→ **Tasks to perform**:
- A) Using the guide to setting up Apache Spark in the Windows sub-system, answer these short questions, marking your answers the same way.
(i) Which version of Python comes with Ubuntu 16.04?
(ii) Which command comes directly after "cd Python-3.6.9"?
(iii) On which nodes must the setup under "Installing Apache spark" be performed?
- B) In one or two sentences, explain why the author of the guide to setting up Apache Spark in the Windows sub-system prefers Python 3.6.x for distributed deep learning development, although Spark comes with Python 2 by default.

→ **Quoted passage**:
+ + + + +

What is covered?
- Overview
- Installing python in windows sub-system (Ubuntu 16.04)
- Installing Apache spark in windows sub-system (Ubuntu 16.04)
- Master/Slave configuration
- Start spark cluster
- Stop spark cluster
- Test the cluster setup
Overview
Windows 10 offers an application to install sub-operating-system known as the windows sub-system (WSL). To install windows sub-system you can follow the tutorial here. You can download Apache spark from here. I am using Ubuntu 16.04 (highly recommended because it is most stable version and I didn’t find any compatibility issues) that comes with python 3.5.2 versions which you can check by following command.
python3 -V
By default spark comes with python 2, however for distributed deep learning development I prefer to use python version as 3.6.x (because of the compatibility issues of other libraries). You can choose any python version you want. So, we also need to install required python version in sub-system and link it with spark. Please make sure that each of the nodes (master and slave) are running on same version of python or else you will get errors.
Installing python
You can follow along the below steps to install the python in your ubuntu 16.04 windows sub-system.
sudo apt-get update
sudo apt-get install libreadline-gplv2-dev libncursesw5-dev libssl-dev libsqlite3-dev tk-dev libgdbm-dev libc6-dev libbz2-dev build-essential zlib1g-dev
wget https://www.python.org/ftp/python/3.6.9/Python-3.6.9.tgz
tar -xvf Python-3.6.9.tgz
sudo rm Python-3.6.9.tgz
cd Python-3.6.9
./configure
If there are no errors, run the following commands to complete the installation process of Python 3.6.9
sudo make
sudo make install
To test the installation run the following command and it should show python version as 3.6.9.
python3 -V
Installing Apache spark
The following setup is required to be performed in all master and slave nodes.

+ + + + +

→ **Excerpted records**:

Calculated properties

We ran HSE06 hybrid DFT on triclinic Fe$_{4}$Co$_{6}$NiPd$_{5}$ (P$\bar{1}$) and found that its density of states within about 0.4 eV of the Fermi level is 0.318 states/eV per atom, its spin polarisation near the Fermi level is -27.68 % and its largest spin moment on one atom is 3.247 μB.
We ran HSE06+D3 on Se2Te (C2) (remark: doubtful: it relaxed to a cell whose proportions differ from the given one's by over 8%) and found that its bulk modulus is 13 GPa.
We ran HSE06+D3(BJ) on orthorhombic SiCl$_{2}$F$_{3}$I (Cmce) (pressure: 0.5 GPa) (remark: without LO-TO splitting) and found that its highest zone-center phonon is 1033 cm⁻¹.
We ran DFT (PBEsol) on rhombohedral ZnVO$_{3}$ (R$\bar{3}$) and found that its volume is 9.9 Å³ per atom.
When tetragonal AuAlSnSe$_{4}$ (I$\bar{4}$) is calculated with HISS, the elastic constant C13 is 30.79 GPa, the elastic constant C33 is 56.40 GPa, the elastic constant C44 is 24.95 GPa, the Poisson's ratio (Hill average) is 0.279, the longitudinal speed of sound in a polycrystal is 3.222 km/s and the transverse speed of sound in a polycrystal is 1.783 km/s.
When 1T-niobium(IV) selenide ([1$\bar{1}$00] axis strained uniaxially by -2.4%) is calculated with PBEsol+DMFT, the largest lasting moment of a d shell in the paramagnet is 0.153 μB, the largest instantaneous moment of a d shell is 1.705 μB and the mass enhancement of the quasiparticles is 1.113.
When tetragonal ScTiPd$_{6}$ (P4/mmm) (+2% (001) biaxial strain) is calculated with HSEsol, the computed band gap is 0.00 eV.
We ran MEAM (force field) on VPd3 (Pm-3m) (+4.5% uniaxial strain along [001]) and found that its volume is 14.6 Å³ per atom. When unstrained VPd3 (I4/mmm) is measured, the volume is 14.34 Å³/atom (diffraction).
When rhombohedral FeNiMn$_{2}$O$_{6}$ (R3) is calculated with SCAN (remark: not the ground state), the largest spin moment on one atom is 3.863 μB.
When cubic scandium dodecaboride (pressure: 4.5 GPa) is calculated with DFT (PBEsol), the density of states within about 0.4 eV of the Fermi level is 0.079 states/eV per atom.
We ran N12-SX on triclinic C$_{2}$ClNO (P$\bar{1}$) (remark: doubtful) and found that its hole mass (harmonic mean over directions) is 5.442 m_e.
We ran MACE-MPA-0+D3(BJ) (machine-learned potential) on In2O2ClBr (Pmm2) and found that its shear modulus (Hill average) is 19.07 GPa, its Young's modulus (Hill average) is 46.07 GPa and its Poisson's ratio (Hill average) is 0.208.
We ran r2SCAN meta-GGA on BaRu2Sb2 (I4/mmm) and found that its formation energy is -0.54 eV per atom.
When RuAl4Ni5 (P3m1) (on the lattice of RuCo4Ni5) is calculated with DFT (PBEsol), the density of states within about 0.2 eV of the Fermi level is 0.987 states/eV per atom, the spin polarisation near the Fermi level is -40.85 % and the largest spin moment on one atom is 0.596 μB.
When Rh4As4Te3Se (R3) is calculated with HSE06 hybrid DFT, the electron effective mass is 0.35 electron masses.
When a sheet of WMoO6 (-0.8% biaxial strain in its plane) is calculated with LDA+SOC, the electron effective mass is 0.52 electron masses.
We ran HISS on orthorhombic Sc$_{3}$CoAg$_{2}$ (Cmmm) (+2.4% (001) biaxial strain) and found that its density of states within about 0.4 eV of the Fermi level is 0.507 states/eV per atom, its energy relative to the unstrained cell is 7.269 meV/atom and its mean in-plane stress, positive in tension is 2.721 GPa.
When ScB2C (Pmma) is calculated with r2SCAN meta-GGA, the formation energy is -0.54 eV per atom.
We ran PBEsol+DMFT on TiV2CrN4 (Cmmm) and found that its largest lasting moment of a d shell in the paramagnet is 1.873 μB and its largest instantaneous moment of a d shell is 2.454 μB.
We ran r2SCAN meta-GGA on tetragonal TaPd$_{5}$Si (P4/mmm) and found that its volume is 15.2 Å³ per atom.
When cubic TaIr$_{2}$ (Fd$\bar{3}$m) (in the unit cell of TaCo$_{2}$) is calculated with r2SCAN meta-GGA, the mean distance to the nearest neighbour is 2.525 Å and the mean distance from the Ir site to its 6 nearest neighbours is 2.388 Å.
When orthorhombic CuAg$_{5}$ (Cmmm) is calculated with DFT-LDA (remark: doubtful: the k-mesh, or the interpolation on it, may be too coarse), the density of states within about 0.2 eV of the Fermi level is 0.293 states/eV per atom.
When ZrPd3Te2Se6 (P1) is calculated with r2SCAN meta-GGA, the density is 6.655 g/cm³, the mean distance to the nearest neighbour is 2.561 Å, the lattice constant a is 6.754 Å, the lattice constant b is 6.971 Å, the lattice constant c is 7.569 Å and the mean distance from the Zr site to its 6 nearest neighbours is 2.738 Å.
We ran DFT (PBEsol) on hexagonal LaCo (P6$_{3}$/mmc) (+0.5% (0001) biaxial strain) and found that its orbital moment of the most magnetic element is 0.028 μB, its energy relative to the unstrained cell is 0.311 meV/atom and its mean in-plane stress, positive in tension is 0.639 GPa.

+ + + + +

→ **Answer section**:
- A)
(i) Python 3.5.2
(ii) ./configure
(iii) On all master and slave nodes

- B) The author prefers Python 3.6.x because of the compatibility issues of other libraries.